The paradox of learning to learn development: adapting a scale in secondary school students
Main Article Content
Abstract
The conceptualization of the competence to learn to learn has evolved over the years, making evident the changes in both national legislative sources (LOE, 2006; LOMCE, 2013; LOMLOE, 2020), as international (European Commission, 2006; European Council, 2018), changing the name to personal, social and learning to learn competence. At the same time, there has been an evolution in conceptualization in the scientific literature. This article presents the process of designing and validating a scale to measure the self-perception of the level of development of this competence, focusing on the most cognitive and metacognitive dimensions, in line with the European legislative framework in force during the research process. The study focuses on a sample of 1033 secondary education students from public, subsidized and private schools in the Community of Madrid, a population of interest in research for psychopedagogical guidance purposes. Validation is carried out through the double process of exploratory and confirmatory factor analysis with different samples obtained from the total sample.
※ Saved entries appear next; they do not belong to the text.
compound  symmetry  system  method  remark  result
Li2NbBiO6  R3, No. 146  (0001) plane strained biaxially by +2%  CHGNet 0.3.0 (machine-learned potential)  -  E_strained − E_unstrained 3.474 meV atom⁻¹; average in-plane stress (tensile positive) 2.010 GPa
GaPb3  P63/mmc, No. 194  (0001) plane strained biaxially by +2%  GGA-PBE  doubtful  E_strained − E_unstrained 5.079 meV atom⁻¹
tetragonal perovskite barium titanate  -  +1.2% strain applied along the [001] axis  GGA-PBE  -  E_strained − E_unstrained 0.180 meV atom⁻¹; stress along the uniaxial loading direction (positive for tension) 0.567 GPa
MgZnO2  R3m  -1.6% biaxial strain in the (0001) plane  rigid-ion Morse (force field)  -  E_strained − E_unstrained 4.557 meV atom⁻¹; average in-plane stress (tensile positive) -3.901 GPa
ScInGa2O6  R3, No. 146  (0001) plane strained biaxially by +1.6%  SevenNet-l3i5 (machine-learned potential)  -  E_strained − E_unstrained 6.168 meV atom⁻¹; average in-plane stress (tensile positive) 5.386 GPa
Pd2TeSeS2  -  two-dimensional (2D) nanosheet, biaxially strained in plane by -1%  GGA-PBEsol  doubtful: it includes the strain energy of another functional's geometry  E_strained − E_unstrained -2.704 meV atom⁻¹
MgCd2ZnTe4  Cm, No. 8  +0.5% strain applied along the [001] axis  MACE-MPA-0+D3(BJ) (machine-learned potential)  -  E_strained − E_unstrained 0.096 meV atom⁻¹; stress along the uniaxial loading direction (positive for tension) 0.189 GPa
NbWSe4  C2/m, No. 12  (100) plane strained biaxially by +2%  PBE+D3(BJ)  -  E_strained − E_unstrained 9.971 meV atom⁻¹; average in-plane stress (tensile positive) 3.863 GPa
wurtzite InN  P63mc  +1.5% biaxial strain in the (0001) plane  MACE-MPA-0 (machine-learned potential)  -  E_strained − E_unstrained 4.927 meV atom⁻¹; average in-plane stress (tensile positive) 3.186 GPa
CdHgSe2  P3m1, No. 156  (11-20) plane strained biaxially by -3%  PBE+D3  -  E_strained − E_unstrained 7.687 meV atom⁻¹; average in-plane stress (tensile positive) -1.267 GPa
α-cesium tin iodide  Pm-3m, No. 221  +0.8% strain applied along the [001] axis  GGA-PBEsol  -  E_strained − E_unstrained 0.363 meV atom⁻¹; stress along the uniaxial loading direction (positive for tension) 0.338 GPa
SnGeO4  Pnc2, No. 30  (001) plane strained biaxially by -1.5%  PET-MAD-S 1.6+D3(BJ) (machine-learned potential)  -  E_strained − E_unstrained 6.042 meV atom⁻¹; average in-plane stress (tensile positive) -6.189 GPa
Hg6Si2O7  C2/m  +1.6% uniaxial strain along [100]  PET-MAD-S 1.6+D3(BJ) (machine-learned potential)  -  E_strained − E_unstrained 1.702 meV atom⁻¹; stress along the uniaxial loading direction (positive for tension) 2.375 GPa
CoZnO2  P3m1, No. 156  (0001) plane strained biaxially by -2.4%  rigid-ion Morse (force field)  -  E_strained − E_unstrained 7.897 meV atom⁻¹; average in-plane stress (tensile positive) -4.665 GPa
ZrMo3S8  Pmm2, No. 25  (010) plane strained biaxially by +1.2%  GFN1-xTB (tight binding)  doubtful: it relaxed to a cell whose proportions differ from the given one's by over 8%  E_strained − E_unstrained 2.873 meV atom⁻¹; average in-plane stress (tensile positive) 2.027 GPa
Al2AsSb  F-43m, No. 216  (001) plane strained biaxially by -1.5%  MACE-MPA-0 (machine-learned potential)  -  E_strained − E_unstrained 2.934 meV atom⁻¹; average in-plane stress (tensile positive) -1.198 GPa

The analysis of criterial validity is carried out by analyzing the relationship of competence and its dimensions with learning approaches and academic self-efficacy. The results show an adequate internal consistency of the scale, obtaining a factorial structure of three factors (Self-evaluation of the process, Self-knowledge as a learner and Management of the learning process), factors that explain 39.9% of the variance. The scale presents goodness of fit indices appropriate to the postulated theoretical model. The relationship of competence and its dimensions with age and with the academic year is negative, in line with a part of the scientific literature that explains this result from emotional factors such as motivation that simultaneously decreases throughout secondary education.
Keywords: learning processes, competence, self-regulation, metacognition, self-efficacy, learning motivation, secondary education.